◆ **The task**
Using the comment thread on Putin and Syria below, explain in one or two sentences why the open letter quoted there says "I'm glad we have Vlad".

◆ **Text segment**
====

One of the masters of perception management is Vladimir Putin. Quite how he managed to persuade loads of socialists in Western Europe that he was a socialist, while governing a hugely unequal society, I do not come close to understanding.
I am equally baffled how anyone can claim to seriously analyse Russia’s involvement in Syria without mentioning Tartus.

Alessandro
Alessandro
Oct 23, 2016 9:25 PM
Reply to  chrisb

chrisb, I think you may be misinterpreting people’s reasons for taking Russia and Assad’s side in Syria. The issue isn’t whether or not Putin is a socialist, as he very clearly isn’t anything of the kind. It’s that the war in Syria was begun and escalated by reactionary and terrorist groups and NATO military in an attempt to extend their global hegemony. The U.S. is the world’s leading imperial power and doesn’t like it when other countries try to assert their independence – see Nicaragua, Bolivia, Venezuela, the Philippines, Cuba and of course China and Russia. I don’t support Putin, but I will defend other countries’ right to act independently of United States policy.

Philip Roddis
Philip Roddis
Oct 24, 2016 9:06 AM
Reply to  Alessandro

Well put, Allesandro. I’ve encountered the same misplaced accusation – on the “irony” of socialists defending Putin – in Grauniad BTL exchanges, and with liberals elsewhere. They too assumed the only reason the left would defend a foreign state or leader is that it sees them as also on the left. In January my open letter to an Owen Jones struggling with the same misconceived formula put it thus: “Since America is still the greatest power on earth, its post 1990 behaviour reckless and terrifying, I’m glad we have Vlad. Let me put this more plainly. Should Washington succeed in replacing him with someone more biddable, it would be a Bad Thing for Russians and for progressives everywhere. Not because Putin’s nice – we agree he isn’t – and not because he’s on the left – ditto – but because America unbridled should scare the pants off each and every… Read more »

====

◆ **Record set**

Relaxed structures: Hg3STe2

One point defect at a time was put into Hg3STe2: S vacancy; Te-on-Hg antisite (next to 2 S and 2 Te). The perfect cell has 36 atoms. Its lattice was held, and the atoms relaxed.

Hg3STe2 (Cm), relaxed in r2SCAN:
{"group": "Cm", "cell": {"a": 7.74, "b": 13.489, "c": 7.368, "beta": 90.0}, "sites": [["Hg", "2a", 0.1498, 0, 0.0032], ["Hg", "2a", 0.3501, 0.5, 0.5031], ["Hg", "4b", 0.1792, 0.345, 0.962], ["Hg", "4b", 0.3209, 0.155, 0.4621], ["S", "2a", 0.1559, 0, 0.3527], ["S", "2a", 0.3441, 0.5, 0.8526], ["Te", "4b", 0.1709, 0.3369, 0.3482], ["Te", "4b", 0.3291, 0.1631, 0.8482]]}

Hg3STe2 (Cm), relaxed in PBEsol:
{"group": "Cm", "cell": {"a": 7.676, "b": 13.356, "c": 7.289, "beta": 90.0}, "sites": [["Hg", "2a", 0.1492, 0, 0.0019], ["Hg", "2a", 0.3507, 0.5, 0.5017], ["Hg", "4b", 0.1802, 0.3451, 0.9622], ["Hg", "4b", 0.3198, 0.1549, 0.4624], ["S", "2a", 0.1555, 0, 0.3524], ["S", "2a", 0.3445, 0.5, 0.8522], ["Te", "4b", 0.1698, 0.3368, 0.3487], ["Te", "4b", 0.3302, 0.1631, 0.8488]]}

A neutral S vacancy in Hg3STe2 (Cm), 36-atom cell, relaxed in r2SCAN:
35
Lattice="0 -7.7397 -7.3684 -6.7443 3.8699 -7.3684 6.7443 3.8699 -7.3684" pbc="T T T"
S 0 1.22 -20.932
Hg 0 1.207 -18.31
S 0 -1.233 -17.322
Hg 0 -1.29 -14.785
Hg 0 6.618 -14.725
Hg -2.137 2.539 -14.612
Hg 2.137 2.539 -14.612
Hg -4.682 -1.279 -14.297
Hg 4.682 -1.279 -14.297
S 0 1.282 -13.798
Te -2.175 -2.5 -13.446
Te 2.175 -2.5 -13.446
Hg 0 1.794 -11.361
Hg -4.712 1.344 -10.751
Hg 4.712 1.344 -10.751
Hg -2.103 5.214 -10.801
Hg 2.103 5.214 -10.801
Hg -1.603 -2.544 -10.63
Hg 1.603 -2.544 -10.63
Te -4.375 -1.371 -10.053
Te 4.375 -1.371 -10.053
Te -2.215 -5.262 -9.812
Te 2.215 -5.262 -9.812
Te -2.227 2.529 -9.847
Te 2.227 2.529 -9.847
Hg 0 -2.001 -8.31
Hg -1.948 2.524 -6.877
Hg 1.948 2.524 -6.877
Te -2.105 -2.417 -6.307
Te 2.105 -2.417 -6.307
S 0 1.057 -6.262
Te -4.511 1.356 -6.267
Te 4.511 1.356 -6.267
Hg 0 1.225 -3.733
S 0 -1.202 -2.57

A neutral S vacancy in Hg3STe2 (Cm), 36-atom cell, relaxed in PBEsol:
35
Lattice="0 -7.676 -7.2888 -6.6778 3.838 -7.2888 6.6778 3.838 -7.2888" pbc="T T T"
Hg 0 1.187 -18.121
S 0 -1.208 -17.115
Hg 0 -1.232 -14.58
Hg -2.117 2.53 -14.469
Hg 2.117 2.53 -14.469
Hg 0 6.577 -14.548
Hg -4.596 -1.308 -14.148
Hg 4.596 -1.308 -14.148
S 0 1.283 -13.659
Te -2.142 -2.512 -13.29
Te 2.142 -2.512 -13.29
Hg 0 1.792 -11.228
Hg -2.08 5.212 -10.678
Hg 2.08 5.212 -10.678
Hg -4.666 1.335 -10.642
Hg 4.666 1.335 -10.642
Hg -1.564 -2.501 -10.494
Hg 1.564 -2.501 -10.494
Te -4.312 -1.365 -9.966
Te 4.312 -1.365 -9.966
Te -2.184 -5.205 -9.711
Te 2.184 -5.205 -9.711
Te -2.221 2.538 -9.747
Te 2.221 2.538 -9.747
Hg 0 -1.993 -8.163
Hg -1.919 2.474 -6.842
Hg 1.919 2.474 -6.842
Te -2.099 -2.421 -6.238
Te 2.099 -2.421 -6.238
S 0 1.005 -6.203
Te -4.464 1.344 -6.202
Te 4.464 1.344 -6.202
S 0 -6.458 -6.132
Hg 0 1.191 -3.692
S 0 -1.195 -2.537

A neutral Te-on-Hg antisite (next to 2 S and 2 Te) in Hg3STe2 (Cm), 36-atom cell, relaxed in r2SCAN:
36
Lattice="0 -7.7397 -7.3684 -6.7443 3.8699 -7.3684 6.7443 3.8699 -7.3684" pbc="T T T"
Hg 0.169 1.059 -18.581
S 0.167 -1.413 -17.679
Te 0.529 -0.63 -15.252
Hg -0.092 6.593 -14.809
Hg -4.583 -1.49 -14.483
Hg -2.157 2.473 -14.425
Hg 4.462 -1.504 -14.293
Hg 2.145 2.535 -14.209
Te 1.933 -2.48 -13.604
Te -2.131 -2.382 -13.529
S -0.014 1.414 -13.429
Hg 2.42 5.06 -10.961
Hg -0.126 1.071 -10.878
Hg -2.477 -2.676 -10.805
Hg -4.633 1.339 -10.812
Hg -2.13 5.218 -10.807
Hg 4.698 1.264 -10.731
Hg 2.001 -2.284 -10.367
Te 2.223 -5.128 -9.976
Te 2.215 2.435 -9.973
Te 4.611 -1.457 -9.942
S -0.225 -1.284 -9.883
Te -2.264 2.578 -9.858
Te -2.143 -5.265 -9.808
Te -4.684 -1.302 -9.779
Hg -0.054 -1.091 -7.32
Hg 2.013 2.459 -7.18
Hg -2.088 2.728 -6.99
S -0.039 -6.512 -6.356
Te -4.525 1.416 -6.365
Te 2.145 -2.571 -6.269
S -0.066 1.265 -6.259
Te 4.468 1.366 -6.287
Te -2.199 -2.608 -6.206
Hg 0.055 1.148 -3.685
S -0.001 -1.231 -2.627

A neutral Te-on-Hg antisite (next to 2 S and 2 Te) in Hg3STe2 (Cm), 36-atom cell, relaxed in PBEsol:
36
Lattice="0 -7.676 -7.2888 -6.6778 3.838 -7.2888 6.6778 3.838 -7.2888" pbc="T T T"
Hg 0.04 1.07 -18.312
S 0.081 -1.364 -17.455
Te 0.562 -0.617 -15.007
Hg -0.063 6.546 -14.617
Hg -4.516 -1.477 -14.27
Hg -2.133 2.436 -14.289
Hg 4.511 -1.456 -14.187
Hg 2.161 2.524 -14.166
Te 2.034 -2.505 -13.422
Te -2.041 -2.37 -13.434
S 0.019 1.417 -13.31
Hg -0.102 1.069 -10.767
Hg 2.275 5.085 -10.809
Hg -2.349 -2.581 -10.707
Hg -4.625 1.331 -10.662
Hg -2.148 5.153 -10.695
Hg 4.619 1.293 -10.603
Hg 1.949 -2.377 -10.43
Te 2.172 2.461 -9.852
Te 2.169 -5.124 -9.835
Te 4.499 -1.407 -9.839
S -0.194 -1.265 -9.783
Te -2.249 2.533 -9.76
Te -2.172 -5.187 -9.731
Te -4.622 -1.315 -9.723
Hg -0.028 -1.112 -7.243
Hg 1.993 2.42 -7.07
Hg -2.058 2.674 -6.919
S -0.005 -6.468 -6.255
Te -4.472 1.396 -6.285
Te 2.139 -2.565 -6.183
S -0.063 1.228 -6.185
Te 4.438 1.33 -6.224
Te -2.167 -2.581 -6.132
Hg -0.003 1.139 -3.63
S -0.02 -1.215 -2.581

====

◆ **Answer for the task**
The letter gives as its reason that America is still the greatest power on earth and that its behavior since 1990 has been reckless and terrifying.